Internet identity or internet persona is a social identity that an Internet user establishes in online communities and websites. While most online persona’s do not explicitly identify the individual, it is most likely that implicit identification can be accomplished through the combination of multiple data sets. Almost every interaction with technology creates digital traces, from the cell tower used to route mobile calls to the vendor recording a credit card transaction; from the photographs taken, to the “status updates” posted online. The idea that these traces can all be merged and connected opens many possibilities to positively identify individuals with multiple online personas. The ability to merge different datasets across domains can facilitate situational awareness for cybersecurity operations.
These instructions will get you a copy of the project up and running on your local machine for development and testing purposes. See deployment for notes on how to deploy the project on a live system.

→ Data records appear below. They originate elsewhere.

Relaxed structures: Immm Nb3B4(001) on R3m NiS(11-20)

5 cells of Nb3B4(001) on 3 of NiS(11-20), with [100] along [0001]; the film is strained by −0.5% and −0.8% in the plane and +0.4% along its normal. The learned potential PET-MAD placed the film on the substrate, for up to three pairs of terminations. DFT then relaxed up to 6 Å on each side of the interface, with the rest of the substrate held and the rest of the film rigid, and the same atoms of each slab alone.

The interface (40 B, 30 Nb, 27 Ni and 27 S atoms), relaxed in r2SCAN+rVV10:
124
Lattice="3.1176 0 0 0 16.4049 0 0 0 40.32" pbc="T T F"
S 1.108 0.676 6.678
S 0.069 6.144 6.678
S 2.148 11.612 6.678
Ni 1.593 4.707 7.311
Ni 0.554 10.175 7.311
Ni 2.632 15.643 7.311
S 0.018 3.534 8.232
S 2.096 9.002 8.232
S 1.057 14.471 8.232
Ni 2.997 1.38 8.434
Ni 1.958 6.848 8.434
Ni 0.918 12.316 8.434
Ni 2.087 4.801 9.776
Ni 1.048 10.269 9.776
Ni 0.009 15.738 9.776
S 1.46 0.946 9.998
S 0.42 6.415 9.998
S 2.499 11.883 9.998
S 2.525 3.654 11.58
S 1.486 9.122 11.58
S 0.447 14.591 11.58
Ni 1.036 2.014 11.927
Ni 3.114 7.483 11.927
Ni 2.075 12.951 11.927
S 2.525 0.894 13.174
Ni 1.036 4.174 13.174
S 1.486 6.362 13.174
Ni 3.114 9.642 13.174
S 0.447 11.831 13.174
Ni 2.075 15.11 13.174
Ni 1.036 2.014 14.421
Ni 3.114 7.483 14.421
Ni 2.075 12.951 14.421
S 2.533 3.649 14.821
S 1.458 9.109 14.767
S 0.466 14.586 14.768
S 1.545 0.905 16.273
S 2.313 11.856 16.286
S 0.482 6.333 16.391
Ni 0.841 10.234 16.607
Ni 0.032 15.755 16.56
Ni 2.087 4.748 16.837
Ni 3.111 1.487 17.68
Ni 0.733 12.336 17.838
Ni 2.107 6.909 17.928
S 2.295 9.107 17.889
S 0.404 3.608 18.132
S 0.671 14.426 18.227
Ni 2.254 15.639 19.038
Ni 0.711 10.137 19.107
S 0.577 6.915 19.529
S 2.244 11.713 19.488
S 0.713 0.652 19.584
Ni 2.245 3.745 19.951
Nb 0.64 8.594 21.403
Nb 0.665 11.873 21.427
Nb 0.663 15.277 21.389
Nb 0.643 2.086 21.513
Nb 0.636 5.414 21.46
B 2.199 3.749 22.217
B 2.211 13.59 22.235
B 2.204 0.438 22.321
B 2.197 7.027 22.314
B 2.208 10.241 22.281
B 0.65 13.582 23.128
B 0.644 0.432 23.186
B 0.637 3.749 23.177
B 0.637 7.028 23.176
B 0.648 10.277 23.153
Nb 2.198 2.096 24.092
Nb 2.197 5.371 24.089
Nb 2.202 8.659 24.086
Nb 2.206 11.937 24.077
Nb 2.202 15.194 24.081
B 0.642 0.44 25.006
B 0.64 3.733 25.002
B 0.642 7.011 25.006
B 0.644 10.297 24.998
B 0.645 13.568 24.987
B 2.201 0.447 25.957
B 2.2 3.733 25.967
B 2.2 7.01 25.959
B 2.202 10.294 25.954
B 2.202 13.568 25.95
Nb 0.643 2.089 26.709
Nb 0.643 5.37 26.709
Nb 0.643 8.651 26.709
Nb 0.643 11.932 26.709
Nb 0.643 15.213 26.709
Nb 2.201 0.448 28.543
Nb 2.201 3.729 28.543
Nb 2.201 7.01 28.543
Nb 2.201 10.291 28.543
Nb 2.201 13.572 28.543
B 0.641 2.089 29.28
B 0.641 5.37 29.28
B 0.641 8.651 29.28
B 0.641 11.932 29.28
B 0.641 15.213 29.28
B 2.199 2.088 30.233
B 2.199 5.369 30.233
B 2.199 8.65 30.233
B 2.199 11.931 30.233
B 2.199 15.212 30.233
Nb 0.64 0.447 31.135
Nb 0.64 3.728 31.135
Nb 0.64 7.009 31.135
Nb 0.64 10.29 31.135
Nb 0.64 13.571 31.135
B 2.199 2.087 32.043
B 2.199 5.368 32.043
B 2.199 8.649 32.043
B 2.199 11.93 32.043
B 2.199 15.211 32.043
B 0.641 2.085 32.984
B 0.641 5.366 32.984
B 0.641 8.647 32.984
B 0.641 11.928 32.984
B 0.641 15.209 32.984
Nb 2.2 0.448 33.695
Nb 2.2 3.729 33.695
Nb 2.2 7.01 33.695
Nb 2.2 10.29 33.695
Nb 2.2 13.572 33.695

The strained slab of Immm Nb3B4(001) alone (40 B and 30 Nb atoms), relaxed in r2SCAN+rVV10:
70
Lattice="3.1176 0 0 0 16.4049 0 0 0 25.6" pbc="T T F"
Nb 0.624 2.077 6.699
Nb 0.624 5.358 6.699
Nb 0.624 8.639 6.699
Nb 0.624 11.92 6.699
Nb 0.624 15.2 6.699
B 2.183 0.436 7.409
B 2.183 3.717 7.409
B 2.183 6.998 7.409
B 2.183 10.279 7.409
B 2.183 13.56 7.409
B 0.624 0.436 8.318
B 0.624 3.717 8.318
B 0.624 6.998 8.318
B 0.624 10.279 8.318
B 0.624 13.56 8.318
Nb 2.182 2.076 9.259
Nb 2.182 5.357 9.259
Nb 2.182 8.639 9.259
Nb 2.182 11.919 9.259
Nb 2.182 15.2 9.259
B 0.624 0.436 10.172
B 0.624 3.717 10.172
B 0.624 6.998 10.172
B 0.624 10.279 10.172
B 0.624 13.56 10.172
B 2.182 0.436 11.126
B 2.182 3.717 11.126
B 2.182 6.998 11.126
B 2.182 10.279 11.126
B 2.182 13.56 11.126
Nb 0.624 2.076 11.882
Nb 0.624 5.357 11.882
Nb 0.624 8.639 11.882
Nb 0.624 11.919 11.882
Nb 0.624 15.2 11.882
Nb 2.182 0.436 13.717
Nb 2.182 3.717 13.717
Nb 2.182 6.998 13.717
Nb 2.182 10.279 13.717
Nb 2.182 13.56 13.717
B 0.622 2.077 14.454
B 0.622 5.358 14.454
B 0.622 8.639 14.454
B 0.622 11.92 14.454
B 0.622 15.201 14.454
B 2.179 2.076 15.407
B 2.179 5.357 15.407
B 2.179 8.638 15.407
B 2.179 11.919 15.407
B 2.179 15.2 15.407
Nb 0.621 0.435 16.309
Nb 0.621 3.716 16.309
Nb 0.621 6.997 16.309
Nb 0.621 10.278 16.309
Nb 0.621 13.559 16.309
B 2.18 2.075 17.217
B 2.18 5.356 17.217
B 2.18 8.637 17.217
B 2.18 11.918 17.217
B 2.18 15.199 17.217
B 0.622 2.073 18.157
B 0.622 5.354 18.157
B 0.622 8.635 18.157
B 0.622 11.916 18.157
B 0.622 15.197 18.157
Nb 2.181 0.435 18.869
Nb 2.181 3.716 18.869
Nb 2.181 6.997 18.869
Nb 2.181 10.278 18.869
Nb 2.181 13.559 18.869

The interface (40 B, 30 Nb, 27 Ni and 27 S atoms), relaxed in r2SCAN+rVV10:
124
Lattice="3.1176 0 0 0 16.4049 0 0 0 40.32" pbc="T T F"
S 0.057 0.907 6.61
S 2.135 6.375 6.61
S 1.096 11.843 6.61
Ni 0.539 4.934 7.371
Ni 2.618 10.402 7.371
Ni 1.578 15.87 7.371
Ni 1.695 1.765 7.995
Ni 0.655 7.233 7.995
Ni 2.734 12.701 7.995
S 2.077 3.82 8.321
S 1.038 9.288 8.321
S 3.117 14.756 8.321
S 1.564 0.944 10.009
S 0.525 6.413 10.009
S 2.603 11.881 10.009
Ni 2.045 4.749 10.344
Ni 1.006 10.217 10.344
Ni 3.084 15.685 10.344
Ni 3.114 1.44 11.576
S 0.447 3.628 11.576
Ni 2.075 6.908 11.576
S 2.525 9.097 11.576
Ni 1.036 12.376 11.576
S 1.486 14.565 11.576
Ni 2.075 4.748 12.823
Ni 1.036 10.217 12.823
Ni 3.114 15.685 12.823
S 1.486 0.92 13.17
S 0.447 6.388 13.17
S 2.525 11.857 13.17
S 2.516 3.653 14.725
S 1.504 9.119 14.735
S 0.461 14.566 14.742
Ni 1.006 2.024 15.035
Ni 0.013 7.485 15.049
Ni 2.091 12.947 15.084
S 2.464 0.882 16.295
Ni 1.016 4.165 16.317
S 1.518 6.338 16.257
Ni 0.038 9.605 16.341
S 0.456 11.812 16.317
Ni 2.185 15.114 16.357
Ni 0.906 1.995 17.488
Ni 0.025 7.402 17.534
Ni 2.092 12.882 17.538
S 2.455 3.573 17.956
S 1.54 9.005 17.991
S 0.797 14.677 18.112
Ni 2.349 16.085 18.961
S 0.546 6.092 19.273
Ni 0.941 10.55 19.347
S 0.8 1.117 19.54
S 2.404 12.142 19.563
Ni 2.265 4.539 19.962
Nb 0.803 12.501 21.448
Nb 0.767 15.88 21.411
Nb 0.742 2.683 21.456
Nb 0.76 9.314 21.502
Nb 0.737 6.09 21.568
B 2.299 4.367 22.207
B 2.315 1.058 22.322
B 2.308 7.711 22.335
B 2.332 14.216 22.263
B 2.332 10.894 22.361
B 0.757 1.062 23.186
B 0.746 4.366 23.171
B 0.753 7.694 23.247
B 0.771 10.917 23.211
B 0.769 14.203 23.159
Nb 2.314 2.722 24.098
Nb 2.313 6.01 24.137
Nb 2.327 12.573 24.125
Nb 2.321 15.827 24.108
Nb 2.319 9.3 24.153
B 0.759 1.077 25.026
B 0.755 4.359 25.021
B 0.763 10.94 25.048
B 0.764 14.206 25.024
B 0.757 7.651 25.057
B 2.318 1.083 25.971
B 2.316 4.359 25.988
B 2.318 7.642 26.01
B 2.32 10.933 26
B 2.321 14.207 25.984
Nb 0.76 2.724 26.744
Nb 0.76 6.005 26.744
Nb 0.76 9.286 26.744
Nb 0.76 12.567 26.744
Nb 0.76 15.848 26.744
Nb 2.318 1.084 28.578
Nb 2.318 4.365 28.578
Nb 2.318 7.646 28.578
Nb 2.318 10.927 28.578
Nb 2.318 14.208 28.578
B 0.758 2.725 29.315
B 0.758 6.006 29.315
B 0.758 9.287 29.315
B 0.758 12.568 29.315
B 0.758 15.849 29.315
B 2.316 2.724 30.268
B 2.316 6.005 30.268
B 2.316 9.286 30.268
B 2.316 12.566 30.268
B 2.316 15.848 30.268
Nb 0.757 1.083 31.17
Nb 0.757 4.364 31.17
Nb 0.757 7.645 31.17
Nb 0.757 10.926 31.17
Nb 0.757 14.207 31.17
B 2.316 2.723 32.078
B 2.316 6.004 32.078
B 2.316 9.285 32.078
B 2.316 12.566 32.078
B 2.316 15.847 32.078
B 0.758 2.721 33.019
B 0.758 6.002 33.019
B 0.758 9.283 33.019
B 0.758 12.564 33.019
B 0.758 15.845 33.019
Nb 2.317 1.083 33.73
Nb 2.317 4.364 33.73
Nb 2.317 7.645 33.73
Nb 2.317 10.926 33.73
Nb 2.317 14.207 33.73

The interface (40 B, 30 Nb, 27 Ni and 27 S atoms), relaxed in r2SCAN+rVV10:
124
Lattice="3.1176 0 0 0 16.4049 0 0 0 40.32" pbc="T T F"
S 1.765 3.626 6.783
S 0.726 9.094 6.783
S 2.804 14.562 6.783
Ni 0.178 2.309 7.435
Ni 2.257 7.778 7.435
Ni 1.218 13.246 7.435
S 1.693 0.957 8.335
S 0.654 6.426 8.335
S 2.732 11.894 8.335
Ni 1.943 4.643 8.751
Ni 0.904 10.111 8.751
Ni 2.983 15.579 8.751
Ni 0.061 1.426 9.999
S 0.365 3.626 10.034
Ni 2.139 6.894 9.999
S 2.443 9.094 10.034
Ni 1.1 12.363 9.999
S 1.404 14.562 10.034
Ni 2.038 4.761 11.246
Ni 0.999 10.229 11.246
Ni 3.077 15.698 11.246
S 1.486 0.92 11.596
S 0.447 6.388 11.596
S 2.525 11.857 11.596
S 2.525 3.654 13.144
S 1.486 9.122 13.144
S 0.447 14.591 13.144
Ni 1.036 2.014 13.491
Ni 3.114 7.483 13.491
Ni 2.075 12.951 13.491
S 2.53 0.892 14.692
Ni 0.999 4.199 14.728
S 0.474 11.805 14.746
Ni 2.099 15.102 14.709
S 1.445 6.394 14.816
Ni 0.039 9.619 14.792
Ni 0.996 2.023 15.911
Ni 2.132 12.935 15.97
Ni 3.113 7.506 16.116
S 2.463 3.677 16.313
S 0.515 14.551 16.27
S 1.575 9.153 16.431
S 1.464 0.823 17.666
S 2.838 12.002 17.982
Ni 0.048 15.685 18.105
S 0.219 6.364 18.192
Ni 1.856 4.684 18.318
Ni 1.38 10.456 18.38
Ni 3.02 1.452 18.981
S 0.262 3.484 19.313
S 1.647 14.638 19.314
S 2.987 9.395 19.452
Ni 1.64 12.573 19.753
Ni 1.73 6.441 19.93
Nb 0.095 11.12 21.294
Nb 0.125 14.6 21.258
Nb 0.189 1.526 21.382
Nb 0.173 4.69 21.381
Nb 0.12 8.018 21.425
B 1.703 6.353 22.123
B 1.678 12.865 22.052
B 1.733 3.089 22.237
B 1.67 9.615 22.249
B 1.713 16.261 22.162
B 0.124 12.921 22.978
B 0.151 16.217 23.037
B 0.165 3.09 23.115
B 0.146 6.358 23.09
B 0.119 9.637 23.117
Nb 1.711 1.431 24.002
Nb 1.712 4.73 24.005
Nb 1.698 7.989 24.004
Nb 1.684 11.298 23.957
Nb 1.697 14.565 23.952
B 0.152 3.079 24.92
B 0.145 6.355 24.909
B 0.137 9.649 24.92
B 0.136 12.929 24.863
B 0.145 16.193 24.892
B 1.698 12.929 25.83
B 1.704 16.192 25.843
B 1.706 3.082 25.871
B 1.703 6.359 25.877
B 1.698 9.648 25.864
Nb 0.143 1.438 26.608
Nb 0.143 4.72 26.608
Nb 0.143 8 26.608
Nb 0.143 11.281 26.608
Nb 0.143 14.562 26.608
Nb 1.702 3.079 28.442
Nb 1.702 6.36 28.442
Nb 1.702 9.641 28.442
Nb 1.702 12.922 28.442
Nb 1.702 16.203 28.442
B 0.142 1.439 29.179
B 0.142 4.72 29.179
B 0.142 8.001 29.179
B 0.142 11.282 29.179
B 0.142 14.563 29.179
B 1.699 1.438 30.132
B 1.699 4.719 30.132
B 1.699 8 30.132
B 1.699 11.281 30.132
B 1.699 14.562 30.132
Nb 0.141 3.078 31.035
Nb 0.141 6.359 31.035
Nb 0.141 9.64 31.035
Nb 0.141 12.921 31.035
Nb 0.141 16.202 31.035
B 1.7 1.437 31.942
B 1.7 4.718 31.942
B 1.7 7.999 31.942
B 1.7 11.28 31.942
B 1.7 14.561 31.942
B 0.142 1.435 32.883
B 0.142 4.716 32.883
B 0.142 7.997 32.883
B 0.142 11.278 32.883
B 0.142 14.559 32.883
Nb 1.7 3.078 33.595
Nb 1.7 6.359 33.595
Nb 1.7 9.64 33.595
Nb 1.7 12.921 33.595
Nb 1.7 16.202 33.595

What things you need to install the software and how to install them
pip
python 3.7.3
tweepy v3.5.0
json
csv
time
datetime
sqlite3
A step by step series of examples that tell you how to get a development env running
Say what the step will be
pip install python3
pip install tweepy
pip install sqlite3
The other prerequisites should already be installed with the python library. If not install the remaining by entering "pip install (field)"
The expected output will be entered into a database that will be constanly updated. First we need to make sure that some things are running correctly before the data collection begins.
First make sure that you copy your "twitter-credentials.json" into line 10
with open('/Users/user_info/../../../../twitter-credentials.json') as fp:
cred = json.load(fp)
The 'past_tweets.py' get the past 3,246 tweets from specified users. We write our 'outtweets' to a csv file. The fingerprints below is what we will be using to train model are:
["pulled_at", "screen_name", "social_media", "response_content"]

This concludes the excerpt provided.